Researcher spotlight: Associate Professor Gary Osmond

26 Sep 2019
Gary Osmond
Gary Osmond

Each month we shine the spotlight on a researcher within the Faculty of Health and Behavioural Sciences.

This month we caught up with Associate Professor Gary Osmond, ARC Future Fellow at the UQ School of Human Movement and Nutrition Sciences.

What are your key research interests?

My current research focus is on Indigenous sport history in Australia, particularly in Queensland during the ‘Protection Era’ that spanned most of the 20th century.

I am also interested in visual representations of sport, race and racism, and have an ongoing project that explores early Australian swimming and surfing cultures.

Can you share some of your career highlights so far?

Research collaboration in Australia and internationally is a continuing highlight. Specific ‘up-there’ moments have included receipt of an ARC Future Fellowship in 2017 and the award of a NSW Premier’s book award for my co-authored (with Matthew Klugman of Victoria University in Melbourne) book Black and Proud about the images of AFL footballer Nicky Winmar’s on-field protest against racism in 1993.

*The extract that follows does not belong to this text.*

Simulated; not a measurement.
{"material": "amorphous Sn₀.₆Hf₀.₄O₂ on Si", "family": "amorphous insulators on silicon, germanium and other cubic channels", "design": {"channel": "Si", "host": "Sn", "guest": "Hf", "share": 0.4, "nitrogen": 0}, "what": "one cell of amorphous Sn₀.₆Hf₀.₄O₂", "formula": "Hf14Sn21O70", "method": "Quenched from the melt with the learned potential PET-MAD, which also gave the vibrations, and relaxed with its cell in r²SCAN (our DFT code). The gap with vibrations is from one snapshot, so its difference from the gap at rest is noisy. A gap is at Γ. It passes over one filled level for every 20 anions, and up to as many empty ones that are spread over fewer than ten atoms. The optical permittivity is from r²SCAN in VASP.", "check_against_measurements": {"summary": "This method failed its check, against internal photoemission from one group on 12 channels and photoemission from seven groups on silicon. Between channels, a change in the insulator's conduction edge over the channel's valence edge was 0.68 eV off (root mean square), where 0.5 was allowed and predicting no change gives 0.70. A change of insulator was 0.69 eV off for electrons, against 0.64, and 0.87 for holes, against 0.92. Without silica, both were about twice as far off as predicting no change. Against internal photoemission, the conduction edges of insulators other than silica lay 0.5 eV too low on silicon, on average, and 0.5 eV too high on germanium. Barriers for holes were 0.7 eV too high on average, and Al₂O₃'s and HfO₂'s on silicon 0.9 to 2.3 eV too high. Nine of the alloy channels weren't compared, SiGe among them. The channel's gap, which the barrier for electrons subtracts, is unchecked, as are the density, the permittivity and the bonds.", "properties": {}}, "caveats": ["By our own rule, a cell is partly crystallised if its cations' strongest Bragg peak is over half a perfect crystal's. Glassy ones have 0.15 to 0.4 of it, and some lie between.", "The hybrid's gaps of these glasses can miss those of real films by about 2 eV either way. Silica's is 9.9 eV against a measured 8.9 (Afanas'ev and Stesmans, 2000)."], "quench_ps": 14.1, "partly_crystallised": false, "density_g_cm3": 6.947, "optical_permittivity_zz": 3.846, "gap_ev": {"r2scan": 2.602, "hse06": 3.646, "dielectric_dependent_pbe0": 4.485, "dielectric_dependent_pbe0_with_vibrations": 4.225}, "cations": {"Hf": {"anions_around": 6.286, "median_bond_angstrom": 2.101}, "Sn": {"anions_around": 5.571, "median_bond_angstrom": 2.063}}, "largest_force_left_ev_angstrom": 0.041, "structure_from_learned_potential": {"lattice_angstrom": [[11.36, 0.0, 0.0], [0.0, 11.36, 0.0], [0.0, 0.0, 11.36]], "sites_fractional": [["O", 0.0432, 0.8814, 0.7684], ["O", 0.1633, 0.0557, 0.021], ["O", 0.8638, 0.8485, 0.1965], ["O", 0.5979, 0.7135, 0.2662], ["O", 0.1796, 0.3106, 0.7539], ["O", 0.4114, 0.8455, 0.6508], ["Hf", 0.2057, 0.1918, 0.8903], ["Sn", 0.5512, 0.2747, 0.8762], ["Sn", 0.6728, 0.6054, 0.3963], ["Hf", 0.7723, 0.3026, 0.5079], ["Hf", 0.8839, 0.4277, 0.2371], ["Hf", 0.5307, 0.5965, 0.1337], ["Sn", 0.8534, 0.1229, 0.2795], ["O", 0.4607, 0.9007, 0.8875], ["O", 0.894, 0.0801, 0.1113], ["O", 0.4992, 0.6839, 0.7826], ["Sn", 0.439, 0.0001, 0.7464], ["O", 0.4433, 0.8974, 0.3968], ["O", 0.1744, 0.2945, 0.0323], ["Sn", 0.5164, 0.2241, 0.591], ["O", 0.3786, 0.2702, 0.9326], ["O", 0.4088, 0.0315, 0.0823], ["Sn", 0.2967, 0.9287, 0.9979], ["Hf", 0.0893, 0.1659, 0.1454], ["O", 0.2466, 0.2255, 0.2234], ["O", 0.9826, 0.6925, 0.7061], ["O", 0.6493, 0.6238, 0.0045], ["O", 0.6674, 0.1517, 0.5241], ["O", 0.4708, 0.7525, 0.0701], ["O", 0.2105, 0.5657, 0.3616], ["Sn", 0.321, 0.4045, 0.6981], ["Sn", 0.8807, 0.5886, 0.6043], ["O", 0.8656, 0.7556, 0.976], ["Sn", 0.1212, 0.4538, 0.4661], ["O", 0.5868, 0.3548, 0.4864], ["O", 0.4424, 0.0506, 0.5739], ["O", 0.4768, 0.1674, 0.381], ["O", 0.0383, 0.0857, 0.2934], ["Hf", 0.8268, 0.8679, 0.4955], ["O", 0.9881, 0.9437, 0.4819], ["O", 0.1746, 0.974, 0.6026], ["O", 0.1434, 0.2806, 0.4504], ["O", 0.5783, 0.9565, 0.2394], ["Sn", 0.3128, 0.9309, 0.504], ["O", 0.5601, 0.498, 0.2949], ["O", 0.3821, 0.3793, 0.3366], ["O", 0.1968, 0.8109, 0.4283], ["Hf", 0.3886, 0.5429, 0.4042], ["O", 0.4058, 0.4845, 0.0922], ["O", 0.7762, 0.9888, 0.3754], ["Hf", 0.8676, 0.7925, 0.7971], ["O", 0.8982, 0.2014, 0.432], ["O", 0.8269, 0.3112, 0.6682], ["Sn", 0.5778, 0.7563, 0.6321], ["O", 0.2841, 0.4898, 0.5476], ["O", 0.3474, 0.2672, 0.5718], ["O", 0.2805, 0.8565, 0.1755], ["O", 0.6652, 0.3972, 0.9122], ["O", 0.0681, 0.6762, 0.1741], ["O", 0.0083, 0.1572, 0.6358], ["Hf", 0.0693, 0.0959, 0.4743], ["O", 0.492, 0.3582, 0.7243], ["O", 0.6333, 0.1559, 0.9699], ["O", 0.8756, 0.5233, 0.0789], ["O", 0.8608, 0.9672, 0.8788], ["O", 0.7478, 0.3542, 0.315], ["Sn", 0.3398, 0.3261, 0.1038], ["Sn", 0.8324, 0.9319, 0.0464], ["Sn", 0.9916, 0.3189, 0.7343], ["Sn", 0.8971, 0.6874, 0.1487], ["O", 0.776, 0.4903, 0.5015], ["O", 0.2404, 0.0684, 0.412], ["Hf", 0.7948, 0.5054, 0.9124], ["Sn", 0.3064, 0.2285, 0.3955], ["O", 0.5182, 0.6306, 0.5027], ["Hf", 0.5898, 0.7831, 0.9285], ["O", 0.6828, 0.8125, 0.7772], ["Hf", 0.569, 0.0846, 0.1101], ["O", 0.9342, 0.4206, 0.861], ["O", 0.5006, 0.26, 0.1513], ["O", 0.0162, 0.4596, 0.6097], ["Hf", 0.5957, 0.0193, 0.4095], ["O", 0.2943, 0.0493, 0.8324], ["O", 0.8065, 0.6, 0.2779], ["Sn", 0.3197, 0.7001, 0.7811], ["O", 0.9541, 0.2773, 0.1836], ["O", 0.2454, 0.788, 0.9119], ["O", 0.0258, 0.1766, 0.8573], ["O", 0.8523, 0.9203, 0.6594], ["O", 0.3743, 0.6694, 0.2744], ["O", 0.6594, 0.9198, 0.0252], ["Sn", 0.4562, 0.8314, 0.2336], ["O", 0.9901, 0.468, 0.3585], ["O", 0.7348, 0.7043, 0.5439], ["O", 0.6732, 0.1531, 0.2575], ["Sn", 0.196, 0.7271, 0.2744], ["Sn", 0.9701, 0.0368, 0.7593], ["Hf", 0.0818, 0.8103, 0.5981], ["O", 0.9488, 0.7225, 0.4926], ["O", 0.545, 0.1416, 0.752], ["O", 0.2189, 0.7172, 0.6429], ["O", 0.2999, 0.5303, 0.8128], ["O", 0.6394, 0.8945, 0.53], ["O", 0.7928, 0.6079, 0.7673], ["Sn", 0.5695, 0.311, 0.3089]]}, "structure_after_r2scan": {"lattice_angstrom": [[11.246, 0.022, 0.017], [0.022, 11.516, -0.054], [0.017, -0.054, 11.28]], "sites_fractional": [["O", 0.0478, 0.8798, 0.7727], ["O", 0.1609, 0.0538, 0.0182], ["O", 0.8634, 0.843, 0.1999], ["O", 0.6005, 0.7132, 0.2664], ["O", 0.1773, 0.3098, 0.7554], ["O", 0.4146, 0.8507, 0.6504], ["Hf", 0.2071, 0.1896, 0.8883], ["Sn", 0.5539, 0.2729, 0.879], ["Sn", 0.6734, 0.605, 0.3955], ["Hf", 0.7708, 0.3057, 0.5075], ["Hf", 0.8818, 0.4256, 0.2308], ["Hf", 0.5261, 0.5959, 0.1333], ["Sn", 0.8522, 0.1249, 0.2785], ["O", 0.4629, 0.9028, 0.8897], ["O", 0.8952, 0.0724, 0.1125], ["O", 0.4975, 0.6864, 0.7818], ["Sn", 0.4449, 0.0007, 0.7474], ["O", 0.4463, 0.8958, 0.4004], ["O", 0.1714, 0.2914, 0.0319], ["Sn", 0.5161, 0.2246, 0.5929], ["O", 0.3785, 0.2709, 0.9319], ["O", 0.4046, 0.0431, 0.0765], ["Sn", 0.2976, 0.9305, 0.999], ["Hf", 0.0858, 0.1649, 0.1422], ["O", 0.2442, 0.2262, 0.2238], ["O", 0.9865, 0.6927, 0.7041], ["O", 0.6482, 0.6225, 0.0041], ["O", 0.6683, 0.1551, 0.5245], ["O", 0.4707, 0.7514, 0.0701], ["O", 0.2082, 0.5722, 0.3682], ["Sn", 0.3205, 0.4026, 0.7004], ["Sn", 0.8824, 0.5907, 0.6025], ["O", 0.8636, 0.7541, 0.9769], ["Sn", 0.1201, 0.453, 0.4651], ["O", 0.5843, 0.3555, 0.488], ["O", 0.4469, 0.0524, 0.5732], ["O", 0.476, 0.17, 0.3806], ["O", 0.0393, 0.0899, 0.2935], ["Hf", 0.8284, 0.8673, 0.4895], ["O", 0.9892, 0.9434, 0.4754], ["O", 0.1724, 0.9756, 0.6038], ["O", 0.1413, 0.2815, 0.4538], ["O", 0.5735, 0.9595, 0.2389], ["Sn", 0.3137, 0.9347, 0.5055], ["O", 0.5582, 0.4997, 0.295], ["O", 0.3797, 0.3801, 0.3387], ["O", 0.1981, 0.8156, 0.4275], ["Hf", 0.3871, 0.5432, 0.4066], ["O", 0.4022, 0.4826, 0.093], ["O", 0.7759, 0.9919, 0.3744], ["Hf", 0.8699, 0.791, 0.7974], ["O", 0.897, 0.2041, 0.4316], ["O", 0.8233, 0.3116, 0.6694], ["Sn", 0.5772, 0.7592, 0.6299], ["O", 0.2847, 0.4866, 0.5492], ["O", 0.3456, 0.2654, 0.5755], ["O", 0.2842, 0.8585, 0.177], ["O", 0.6663, 0.3954, 0.918], ["O", 0.0715, 0.6803, 0.1704], ["O", 0.0021, 0.1527, 0.6378], ["Hf", 0.0675, 0.0954, 0.4745], ["O", 0.4935, 0.3573, 0.7278], ["O", 0.6383, 0.156, 0.9715], ["O", 0.8786, 0.5232, 0.0754], ["O", 0.8609, 0.9635, 0.8803], ["O", 0.745, 0.3562, 0.3125], ["Sn", 0.3373, 0.3255, 0.1042], ["Sn", 0.8326, 0.9265, 0.0495], ["Sn", 0.9892, 0.3149, 0.7346], ["Sn", 0.8983, 0.6848, 0.1484], ["O", 0.7761, 0.4919, 0.5009], ["O", 0.2416, 0.0703, 0.4145], ["Hf", 0.794, 0.5052, 0.9109], ["Sn", 0.3045, 0.2293, 0.3962], ["O", 0.5166, 0.6326, 0.5033], ["Hf", 0.5904, 0.782, 0.9298], ["O", 0.6833, 0.8111, 0.7757], ["Hf", 0.5677, 0.0859, 0.11], ["O", 0.9341, 0.4181, 0.8611], ["O", 0.4999, 0.2621, 0.1504], ["O", 0.0128, 0.4575, 0.6082], ["Hf", 0.595, 0.0222, 0.4119], ["O", 0.2961, 0.0501, 0.8281], ["O", 0.808, 0.5974, 0.2768], ["Sn", 0.3166, 0.6984, 0.7833], ["O", 0.9457, 0.2726, 0.1788], ["O", 0.2481, 0.7872, 0.9176], ["O", 0.0248, 0.1741, 0.8591], ["O", 0.86, 0.9134, 0.6566], ["O", 0.3747, 0.6677, 0.2737], ["O", 0.6586, 0.9187, 0.0269], ["Sn", 0.4595, 0.8287, 0.2369], ["O", 0.9948, 0.461, 0.3483], ["O", 0.7353, 0.7059, 0.5408], ["O", 0.6719, 0.1541, 0.258], ["Sn", 0.1978, 0.7288, 0.2747], ["Sn", 0.9725, 0.0329, 0.7624], ["Hf", 0.083, 0.812, 0.5967], ["O", 0.952, 0.7215, 0.4889], ["O", 0.5481, 0.1422, 0.7535], ["O", 0.2234, 0.7208, 0.6403], ["O", 0.2962, 0.531, 0.8115], ["O", 0.6423, 0.8967, 0.5307], ["O", 0.7946, 0.6077, 0.7664], ["Sn", 0.5669, 0.3131, 0.3092]]}, "run_times": ["r²SCAN and HSE06 on the channel's crystal in our DFT code (8 atoms): 26 s on 16 vCPUs (Intel Xeon).", "melt, quench and vibrations of the glass with PET-MAD, 6 runs (105 atoms): 1,326 to 1,436 s each on 4 vCPUs (Intel Xeon).", "r²SCAN relaxation of the glass in our DFT code, 6 runs (105 atoms): 171 to 917 s each on 16 vCPUs (AMD EPYC, Intel Xeon).", "levels of the glass in our DFT code, once with HSE06 and twice with dielectric-dependent PBE0, 6 runs (105 atoms): 366 to 795 s each on 16 vCPUs (AMD EPYC, Intel Xeon).", "melt and quench of the insulator on the channel with PET-MAD, 10 runs (224 atoms): 489 to 1,281 s each on 16 vCPUs (AMD EPYC, Intel Xeon).", "r²SCAN relaxation of the stack in our DFT code, 10 runs (224 atoms): 305 to 777 s each on 16 vCPUs (AMD EPYC, Intel Xeon)."]}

What aspects do you enjoy most about your work?

Research can be both collaborative and solo, and I enjoy both aspects of the work – sharing ideas and outputs and privately investigating, imagining and creating. I think the creative dimension of research is not well understood, and for me it’s vital.

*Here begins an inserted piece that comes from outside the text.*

distance, and give 1.66 eV to phonons, so the emission peaks at 1.48 eV. Of that relaxation, 0.29 eV is the correction for the cell's size, mostly for the ions' polarisation beyond it. The motion and its forces are only those within the cell. By the forces that set off that motion, the phonons' mean energy is 49 meV, and so the Huang–Rhys factor is 34. That makes the band 0.67 eV wide at half its height in the cold, and 0.78 eV at 300 K. The two states' parabolas cross 0.33 eV up, which is the classical barrier to capture without light. Any error in HSE06's gap passes into these energies. This capture is at the level (0/−1), 0.75 eV above the valence-band top and 3.13 eV below the conduction-band bottom. That isn't among the levels above, since the state at a charge of −1 misses being stable by 0.24 eV where it comes nearest. In that state, with one unpaired electron and 79% of the atoms' spin on one Pb and three O, it has 6 O at 2.06 to 2.27 Å, where Zr had 6 O at 2.03 to 2.22 Å.", "No run was made at a positive charge, since the search stops where PBEsol shows no level of the defect's own for more holes, so such a state isn't ruled out.", "In such a compound of Pb, HSE06's gap may be too wide as well as too narrow, and the levels' depths err with it.", "This Mg has no valence electron left to give once the defect's charge is −2, so at 0 the further holes are on the host's atoms.", "Only the nearest neighbours are listed, so longer bonds may be left out."], "on DD-RSH-CAM": ["Our DFT code then relaxed the perfect cell and five of the defect's structures in DD-RSH-CAM, on the same lattice. The perfect cell's atoms moved by up to 0.17 Å, which gained 0.35 eV, and the defect's structures were given the same moves beforehand. The valence-band top is the perfect cell's highest level, moved by DD-RSH-CAM's step from its k-point to the true top. The gap of 4.37 eV is DD-RSH-CAM's by our DFT code on r²SCAN's structure, plus the 0.03 eV by which relaxing widened it at the cell's k-point. DD-RSH-CAM's share of exact exchange falls from 100% at short range to 18% at long range, which is the inverse of the crystal's electronic permittivity, and is half way between at 0.4 Å. Where a band edge is made of d levels whose shell isn't full, DD-RSH-CAM's gap can be far too wide: by 1 to 3 eV in the monoxides from MnO to NiO (Liu et al., 2020, J. Phys.: Condens. Matter 32, 015502). In our tests it is 0.7 eV too wide in TiO₂, whose shell is empty, and in LiCoO₂, whose cobalt has no moment, it is 6.5 eV where HSE06 gives 4.2.", "At each structure's end our DFT code searched for a lower electronic state, with the net spin free. The atoms were held in that search, so it can miss a state that is lower only once they have moved. For the states that count it found none more than 0.03 eV lower.", "At a charge of −2 the defect was also relaxed from the structure and spin that it has in HSE06, which gave the state that counts, whose gain on relaxing is from there.", "With r²SCAN, VASP also relaxed the states that are stable or nearly so in a larger supercell, of 160 atoms whose images lie 14.4 Å apart, and corrected them likewise. That changed their energies by +0.01 eV at 0, 0.00 eV at −1 and 0.00 eV at −2. DD-RSH-CAM wasn't run in that cell, and its energies at those charges are given the same changes. Any other charge takes the change of the nearest one that was repeated without a trapped carrier. Where its own hole is spread and not trapped, that state takes the change of the one without it.", "Its levels in DD-RSH-CAM aren't settled, since the perfect crystal itself gains 0.31 eV in that hybrid, on r²SCAN's lattice, by the distortion that the defect sets off.", "Counting from the valence-band top, the study from r²SCAN's energies, in HSE06's gap of 3.9 eV, has (0/−2) at 0.58 eV. That puts (0/−2) 3.28 eV below HSE06's conduction-band bottom. Not all of that study's levels are settled.", "These further numbers aren't settled. By DD-RSH-CAM's own states, at 0, −1 and −2, the metastable (−1/−2) lies 0.39 eV above the valence-band top, and (0/−2) lies 0.70 eV above the valence-band top."]}, "run_times": ["HSE06 single point, with a search for lower states, in our DFT code, 2 runs (80 atoms): 675 to 887 s each on 8 vCPUs (Intel Xeon).", "HSE06 relaxation, with a search for lower states, in our DFT code, 7 runs (80 atoms): 530 to 2,101 s each on 8 vCPUs (AMD EPYC, Intel Xeon).", "HSE06 band edges of the host in our DFT code (40 atoms): 43 s on 16 vCPUs (AMD EPYC).", "DD-RSH-CAM single point, with a search for lower states, in our DFT code (80 atoms): 997 s on 8 vCPUs (AMD EPYC).", "DD-RSH-CAM relaxation, with a search for lower states, in our DFT code, 8 runs (80 atoms): 1,103 to 4,686 s each on 8 vCPUs (AMD EPYC, Intel Xeon).", "DD-RSH-CAM band edges of the host in our DFT code (40 atoms): 105 s on 16 vCPUs (AMD EPYC).", "HSE06 single point of a reference in our DFT code, 2 runs (2 atoms): 24 to 41 s each on 8 vCPUs (AMD EPYC).", "r²SCAN single point, with a search for lower states, in our DFT code, 3 runs (80 atoms): 49 to 177 s each on 8 vCPUs (AMD EPYC, Intel Xeon).", "r²SCAN single point of a reference in our DFT code, 2 runs (2 atoms): 4 to 8 s each on 8 vCPUs (AMD EPYC)."]}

Has your career taken you to any interesting, far-flung locations?

I have been privileged to have been invited into several Aboriginal and Torres Strait Island communities. Sharing histories and stories about the sporting past with those communities and individuals is among my most interesting research experiences.

Over the years, my aquatic research has led to some memorable encounters in places as far-flung as the Solomon Islands, the Bahamas, England, Hawaii and other places in the USA.

What advice would you give to someone thinking about a research career?

Find a good mentor and/or supervisory team, don’t limit your imagination and research too narrowly – be prepared to dart down rabbit holes in pursuit of ideas and topics that stimulate you – and write, write, write.

If you weren’t a researcher, what do you think you would be?

I would probably be a teacher, which is where my career began: I came to Australia in the 1980s from Canada as a teacher trained at the University of Toronto. Translating research into teaching is a challenge that helps personalise pedagogies for both students and teachers.